Task objective ::
Search the entries for the word "includes". Copy every line where it turns up.

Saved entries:
Within r2SCAN+rVV10, the P21/c phase of HfO2 (clamped to the polar phase's (011) plane at -3% biaxial strain, in its own lowest orientation) is found to have a ρ of 10.090 g cm⁻³ and an effective polar optical phonon frequency of 332 cm^-1.

An O atom (bonded to 2 In and 1 Zn; 3.04 Å from the defect) at an O vacancy (charge +2; the missing O was bonded to 3 In and 1 Zn; nearest metals In at 2.2 Å, In at 2.4 Å, In at 2.8 Å, In at 3.3 Å and Zn at 3.5 Å) in low-density amorphous InGaZnO4 (5.53 g/cm³) was studied in HSE06 on r2SCAN geometries (remark: such values missed their lab check; a learned potential made the glass; includes a lasting rearrangement of the glass), where its ¹⁷O quadrupolar coupling constant C_Q equals 4.86 MHz.

A Hf atom (in C6H15HfN2; bonded to 2 N and C, and to 2 O of the surface) of the adsorbed product of the step O-Hf(NEtMe)3* → O-Hf(NEtMe)(NMeCHMe)* + HNEtMe (earlier: Hf(NEtMe)4 binds at O-H and loses NEtMe as HNEtMe) on α-cristobalite SiO2(101) with 4.9 single silanols per nm² (coverage 0.61 per nm²) was studied in HSE06 ΔSCF on r2SCAN+rVV10 geometries (remark: its lab check passed, but had no case like this; its calibration, in a metal, may not carry over; the product may have lower forms; less sure for a transition metal in a compound), where its Hf 4f7/2 BE (vs. E_vac of the adsorbate-free surface, one-point calibration to experiment) equals 20.83 eV.

Within PBEsol ΔSCF on HSE06 geometries, a Si atom (bonded to 4 C at 1.78 to 1.89 Å; 2.6 Å from the defect's centre; 3.6 Å into the 4H-SiC from the interface at the C face (000-1) of 4H-SiC) at interstitial C (charge 0; spin moment 2 μB; 6.1 Å into the 4H-SiC from the interface at the C face (000-1) of 4H-SiC) in a stack of SiO2 on the polar faces of 4H-SiC (remark: atoms' shifts narrowly missed their lab check; one small model of the interface; the frozen core made Si's shifts 12% too large in test molecules) is found to have a Si 2p binding-energy shift excluding final-state screening, vs. the same atom with no defect of -0.42 eV and a final-state term of ΔEB(Si 2p) relative to the same atom in the defect-free model of -0.03 eV.

The band of the bend of GeH bonded to Ge and two Si (2 modes per cell) at the reacting site after the step SiH2Cl2(g) → SiHCl2* + H* (at the two atoms of one dimer (bare Ge and bare Ge)) on pristine Si(001)(2×1) (2.4 nm² cell) was studied in rev-vdW-DF2 (remark: not checked against measurements; the product may have lower forms), where its surface-normal component of the infrared intensity per cell equals 0.1 km/mol.

Within r2SCAN+SOC + Boltzmann transport with a constant mean free path, CaZn2Ge2 in I4/mmm (r2SCAN structure) (remark: the same calculation in r2SCAN missed its lab check) is found to have an apparent charge-carrier density from the modulus of the mean Hall constant at 295 K of 5.65 ×10²² cm⁻³ and a μH(295 K) per nm of mean free path of 0.461 cm2/V·s.

Within r2SCAN on r2SCAN+rVV10 geometries, a surface Ru atom (bonded to 9 Ru, and to Hf and Br of the adsorbate; level with the adsorbate-free surface's top heavy atom; one of 4 alike) beside intact adsorbed HfBr4 on bare Ru(0001) (coverage 0.99 per nm²) is found to have a Bader effective charge of ruthenium in the ground state of -0.17 e, a Bader charge of Ru with the core hole (hole charge included) of -0.42 e and a difference between the highest and lowest initial-state Ru 3d5/2 shifts of like atoms of 0.19 eV.

A Cl atom (bonded to Sn; Cl-Sn 2.34 Å; one of 2 alike) of intact adsorbed SnCl4 on Al2O3 (amorphous, 7.2 surface OH per nm²) (coverage 0.90 per nm²) was studied in r2SCAN ΔSCF on r2SCAN+rVV10 geometries (remark: its lab check passed, but had no case like this; one small patch, and a learned potential made the glass; the surface is metastable, as it has a lower form), where its Cl 2p3/2 BE (vs. E_vac of the adsorbate-free surface, one-point calibration to experiment) equals 203.43 eV.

Computed values

Calculations on YAsS (Pnma) with HSE yield a calculated band gap of 0.00 eV.
With r2SCAN+U, we obtain for Cu2As2O7 (C2/c) a heat of formation of -1.21 eV atom⁻¹.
Within r2SCAN meta-GGA, RhCu$_3$Al$_6$ in P3m1, No. 156 is found to have a density of states within about 0.2 eV of the Fermi level of 0.163 states/eV per atom, a shear modulus (Hill average) of 86.23 GPa, a Young's modulus (Hill average) of 210.9 GPa, an elastic constant C11 of 235.9 GPa, an elastic constant C12 of 80.92 GPa and an elastic constant C13 of 50.00 GPa.

La$_2$TiN$_2$Te$_2$ in I4/mmm, No. 139 was studied in DFT-LDA, where its density of states within about 0.2 eV of the Fermi level equals 0.051 states/eV per atom.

Calculated properties

Compound & Space group & System & Method & Remark & Result \\
\hline
Hf$_{2}$SnGeO$_{8}$ & Pmmm, no. 47 & neutral hafnium vacancy (VHf) (site 2 of 3), 24-atom cell, μ$_{i}$ = μ$_{i}$(pure element) & MACE-MPA-0 (machine-learned potential) & - & E$_{f}$ 16.32 eV \\
In$_{2}$MnZr$_{2}$S$_{6}$ & C2/m, no. 12 & - & r²SCAN+rVV10 & not the ground state & magnetic moment 0.45 Bohr magnetons per atom \\
HfTiAg$_{2}$(110) surface & P4mm, no. 99 & 7.1 Å slab & r²SCAN+SOC & - & near-Fermi-level density of states (DOS, window half-width ≈ 0.2 eV) 1.011 states/eV per atom \\
LaNi$_{2}$Ga(11$\bar{2}$0) surface & R$\bar{3}$m, no. 166 & 12.4 Å slab & HSE & - & workfunction 3.46 eV \\
Ga3Al2N4P & Cm & neutral P-on-Ga antisite (site 3 of 3), 30-atom cell, from the pure elements & DFT-LDA & doubtful: it includes the strain energy of another functional's geometry & E$_{f}$ 2.47 eV \\
MnCu$_{3}$Al$_{4}$(110) surface & P4/mmm, no. 123 & 6.2 Å slab & GGA-PBEsol & - & near-Fermi-level density of states (DOS, window half-width ≈ 0.2 eV) 0.350 states/eV per atom; spin polarization near the Fermi level -23.01 %; highest spin moment of any atom 2.854 μ_B \\
tantalum disilicide (TaSi$_{2}$) & P3$_{1}$12, no. 151 & tantalum-site silver (AgTa), substituted fraction x = 1/9 & r²SCAN-L & - & substitution energy 3.98 eV \\
FrCuO(100) surface & Cmcm, no. 63 & 12.2 Å slab & r²SCAN & - & specific surface energy 0.22 J m-2 \\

Simulation summary

crystal & space group & case & theory & remark & ⁵⁷Fe isotropic HFC constant [MHz] & anisotropic ⁵⁷Fe hyperfine coupling constant b (A∥ = a + 2b) [MHz] \\
\hline
alpha-quartz SiO2 & P3221 & Fe on Si's site, charge 0, spin 2, about C2 symmetry, nucleus: Fe with 4 O at 1.74 to 1.76 Å, part of the defect and with the most spin & r2SCAN on HSE06 geometries & transition-metal guests' couplings missed their lab check; the orbital term is left out, and may be large & -12.8 & 3.14 \\
diamond cubic Si & Fd-3m & Ga on Si's site next to interstitial Fe, charge 0, spin 3/2, about C3v symmetry, nucleus: Fe with 9 Si at 2.44 to 2.80 Å and 1 Ga at 2.49 Å, part of the defect and with the most spin & r2SCAN on HSE06 geometries & transition-metal guests' couplings missed their lab check; the orbital term is left out, and may be large & -10.0 & 2.62 \\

PtNiGeSi [Pmn21] (+1.6% biaxial strain in the (100) plane) was studied in DFT-LDA, where its N(E) within ~0.2 eV of EF equals 0.295 states/eV per atom, its energy relative to the unstrained structure equals 4.173 meV atom⁻¹ and its half-trace of the in-plane stress tensor (compression negative) equals 3.031 GPa.

TaRuIrCo [Pmmm] (+3.6% strain applied along the [010] axis) was studied in WC, where its N(E) within ~0.2 eV of EF equals 0.898 states/eV per atom and its average electron speed at the Fermi level equals 3.719 10⁵ m/s.

Mo3CrN4 [P2/m] (under biaxial strain of +1% in the (001) plane) was studied in revPBE (remark: doubtful), where its N(E) within ~0.2 eV of EF equals 0.530 states/eV per atom.

CoAgGe2 [Pmn21] was studied in AM05, where its N(E) within ~0.2 eV of EF equals 0.408 states/eV per atom.

TaCrMo2N4 [P-6m2] (-2.25% strain applied along the [11-20] axis) was studied in GGA-PBEsol, where its N(E) within ~0.2 eV of EF equals 0.450 states/eV per atom, its energy relative to the unstrained structure equals 8.267 meV atom⁻¹ and its σ (uniaxial, tension positive) equals -12.66 GPa.

HfTa4C5 [Immm] (under uniaxial strain of +1% in the [001] direction, other dimensions fixed) was studied in GGA-PBEsol, where its N(E) within ~0.2 eV of EF equals 0.272 states/eV per atom.

Within PBE+D3(BJ), TaMoS2Se2 [P-6m2] (+2.4% biaxial strain in the (0001) plane, other dimensions held) is found to have a N(E) within ~0.2 eV of EF of 0.454 states/eV per atom, an energy relative to the unstrained structure of 16.19 meV atom⁻¹ and a half-trace of the in-plane stress tensor (compression negative) of 5.345 GPa.

In experiments on unstrained FeNi (alloy, Fm-3m), the ordered moment is 2.6 μB (for Fe, neutron diffuse scattering). Within r2SCAN meta-GGA, FeNi [P4/mmm] (at the lattice parameters of FePd) is found to have a N(E) within ~0.2 eV of EF of 0.872 states/eV per atom, a spin polarization near the Fermi level of -69.25 % and a largest single-site spin moment (m_max) of 3.187 μ_B.

Within GGA-PBE, HfN [F-43m] is found to have a N(E) within ~0.2 eV of EF of 0.327 states/eV per atom and an average electron speed at the Fermi level of 7.345 10⁵ m/s.

Within r2SCAN meta-GGA, LuNi2Ge2 [I4/mmm] is found to have a N(E) within ~0.2 eV of EF of 0.603 states/eV per atom.

Within GGA-PBEsol, an ultrathin sheet of HfPtSe2Te2 is found to have a N(E) within ~0.2 eV of EF of 0.187 states/eV per atom.

Within DFT-LDA, LiAg7 [Fm-3m] (+0.8% strain applied along the [110] axis) is found to have a N(E) within ~0.2 eV of EF of 0.275 states/eV per atom, an energy relative to the unstrained structure of 0.365 meV atom⁻¹ and a σ (uniaxial, tension positive) of 0.921 GPa.

Sc2Ni2SnS [R3m] (+2% biaxial strain in the (0001) plane) was studied in DFT-LDA (remark: doubtful), where its N(E) within ~0.2 eV of EF equals 0.129 states/eV per atom.

TaWCo6 [P-6m2] (+1.2% uniaxial strain along [11-20]) was studied in GGA-PBEsol, where its N(E) within ~0.2 eV of EF equals 0.958 states/eV per atom, its energy relative to the unstrained structure equals 1.889 meV atom⁻¹ and its σ (uniaxial, tension positive) equals 4.521 GPa.

Within GGA-PBEsol, PdNiSi2 [P21/m] is found to have a N(E) within ~0.2 eV of EF of 0.310 states/eV per atom.

GaB3N3As [Pmm2] was studied in DFT-LDA, where its N(E) within ~0.2 eV of EF equals 0.157 states/eV per atom.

Calculated properties

Task: estimate the r²SCAN result for a Cl-for-Te substitution (next to 3 In) in Ag1 In5 Te8 [P-42m, no. 111] (on 1 of 16 sublattice sites).
Answer: substitution energy 0.03 eV

Q: What does HISS+SOC give for the (101) facet of Au1 Ir2 Si2 [I4/mmm, no. 139] (thickness t = 10.4 Å) (remark: doubtful: it includes the strain energy of another functional's geometry)?
A: The surface energy is 2.26 J/m2.

Task: estimate the HSE result for C6 Nb2 Sc3 Ta1 [C2/m, no. 12] (remark: doubtful: it includes the strain energy of another functional's geometry).
Answer: formation energy -0.78 eV/atom

Q: What does vdW-DF3-opt1 give for the (10-10) surface of Mg2Pd3Sb [P-3m1] (11.7 Å film) (remark: doubtful: it includes the strain energy of another functional's geometry)?
A: The surface energy is 1.23 J/m2.

Q: What does HSE give for the (11-20) facet of Al2 Ni1 Sr1 [R-3m, no. 166] (thickness t = 8.3 Å)?
A: The calculated band gap is 0.00 eV.

Task: estimate the r²SCAN result for Heusler TiCu2Al.
Answer: lattice constant a 5.984 Å
Experimentally, it has a = 6.024 Å (diffraction).

Task: estimate the r²SCAN result for the (11-20) facet of La1 O6 Sb1 Sn1 [P312, no. 149] (thickness t = 5.3 Å).
Answer: mean distance to the nearest neighbour 1.974 Å, distance between the film's outermost nuclei 4.504 Å and shortest distance between two atoms 1.872 Å

Q: What does GGA-PBEsol give for Ge1 Si5 Ta1 Ti2 [P1, no. 1]?
A: The formation energy is -0.61 eV/atom.

Q: What does HISS give for the (110) surface of TiTaNiAu [P4mm] (6.7 Å film)?
A: The work function is 4.60 eV.

Task: estimate the GGA-PBEsol result for a neutral vacancy on the Pb sublattice (next to 6 S) in Pb3 S2 Se1 [P4/mmm, no. 123] (24-atom simulation cell).
Answer: calculated widest gap near the Fermi level 0.271 eV and calculated gap between filled and empty levels 0.000 eV

Task: estimate the LAK result for Ag substituting for Mg in MgO [Fm-3m] (1 in 16) (remark: doubtful: it includes the strain energy of another functional's geometry).
Answer: substitution energy 7.23 eV

Task: estimate the GGA-PBEsol result for trirutile WV2O6.
Answer: density of states within about 0.4 eV of the Fermi level 0.564 states/eV per atom, spin polarisation near the Fermi level 46.05 % and largest spin moment on one atom 1.285 μB
When it is measured, the ordered moment is 0.9 μB (for V, neutron powder diffraction).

Answer box ::
An O atom (bonded to 2 In and 1 Zn; 3.04 Å from the defect) at an O vacancy (charge +2; the missing O was bonded to 3 In and 1 Zn; nearest metals In at 2.2 Å, In at 2.4 Å, In at 2.8 Å, In at 3.3 Å and Zn at 3.5 Å) in low-density amorphous InGaZnO4 (5.53 g/cm³) was studied in HSE06 on r2SCAN geometries (remark: such values missed their lab check; a learned potential made the glass; includes a lasting rearrangement of the glass), where its ¹⁷O quadrupolar coupling constant C_Q equals 4.86 MHz.
Ga3Al2N4P & Cm & neutral P-on-Ga antisite (site 3 of 3), 30-atom cell, from the pure elements & DFT-LDA & doubtful: it includes the strain energy of another functional's geometry & E$_{f}$ 2.47 eV \\
Q: What does HISS+SOC give for the (101) facet of Au1 Ir2 Si2 [I4/mmm, no. 139] (thickness t = 10.4 Å) (remark: doubtful: it includes the strain energy of another functional's geometry)?
Task: estimate the HSE result for C6 Nb2 Sc3 Ta1 [C2/m, no. 12] (remark: doubtful: it includes the strain energy of another functional's geometry).
Q: What does vdW-DF3-opt1 give for the (10-10) surface of Mg2Pd3Sb [P-3m1] (11.7 Å film) (remark: doubtful: it includes the strain energy of another functional's geometry)?
Task: estimate the LAK result for Ag substituting for Mg in MgO [Fm-3m] (1 in 16) (remark: doubtful: it includes the strain energy of another functional's geometry).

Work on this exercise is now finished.